Saturday, September 24, 2011

Changing of the Gaurd

I didn't survive my first regime change.

My big break into restaurants was getting hired at Pacific Desserts during Nutcracker season. It was a three week crash course in espresso, sections, busy rushes and the joy of walking home with a pocket full of cash. Then I learned the business was closing. They had tried to sell, and I'd like to think if the sale had gone through I might still work there, but it didn't. I was back looking for a job, but suddenly, magically, I had "restaurant experience."

My next restaurant job lasted a little longer, serving ramen and gyoza at this little noodle cafe on Capitol Hill. It was a good college job, a good stepping stone up the restaurant food chain, but it also went under and closed with very little notice. I was beginning to feel I might be cursed.

From there I spent more time than I care to admit running the register and stabbing frozen meet with tongs at the Mongolian Grill. The job had very little to do with the kind of restaurant work I was interested in, the hours were long and sporadic, the management difficult, and I got hit on more than I have in any job before or since. When I was finally able to quit, I immediately went out and bought myself a drink.

I quit because I'd managed to find a real restaurant job, with tips, at a little Japanese place in Wallingford. It suited me, with its twelve small tables, and opportunities to practice my fast decaying grasp of the Japanese language. Not long after I'd started, though, I learned that the place was going to be sold. My heart sank, but I was luckier this time. They found a buyer, the new owner wanted to keep the restaurant going, even keep the name, and any staff that chose to stay. I stayed. I stayed four years, through a few different sushi chefs, many different servers, menus and decor changes. I finally left for a job where I could work days, freeing up my nights to reenter the theater arena.

I've already said a few choice things about the establishment that followed. (Turnover.) While it did allow me to pursue theater, it in no way changed the patterns of unease and people coming and going all around me.

In fact I'm beginning to think that there is no escaping those patterns. When I landed my current job  a year ago it had just undergone a change of ownership.  A few months after I started the new owner fired the manager, and never hired new one, simply taking on a few of her duties himself and delegating the rest among the servers. Currently the kitchen employs only two of the chefs who were there when I started, and both of them have quit and been rehired during the course of the year.

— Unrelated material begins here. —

Within RPBE, ordered In1.5Al0.5O3 (space group #8) is found to have a computed band gap of 1.0 eV.

ordered Ge0.5Si0.5O2 (010) (space group #65) (6.1 Å slab) was studied in DFT (PBE), where its ionization potential equals 7.9 eV.

Nb2V2CN3 (space group Imm2) was studied in DFT (r2SCAN), where its formation energy equals -1.0 eV/atom.

Within PET-MAD-S 1.6+D3(BJ) (machine-learned potential), the (11-20) surface of CdZnO2 (space group P3m1) (6.9 Å film) is found to have a surface energy of 1.0 J/m2.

Its shaky ground. I suppose I shouldn't expect less working in an industry with no contracts and no benefits. The plethora of available jobs and the ability to come and go as you please is one of the few perks available to restaurant workers. That and the tips. Perhaps the only reason I insist on bucking the trend, staying with the same job for years at a time is that there is a significantly smaller subset of restaurants that work with my scheduling needs. Or perhaps it's the memory of those first couple jobs, where staying for years wasn't ever an option.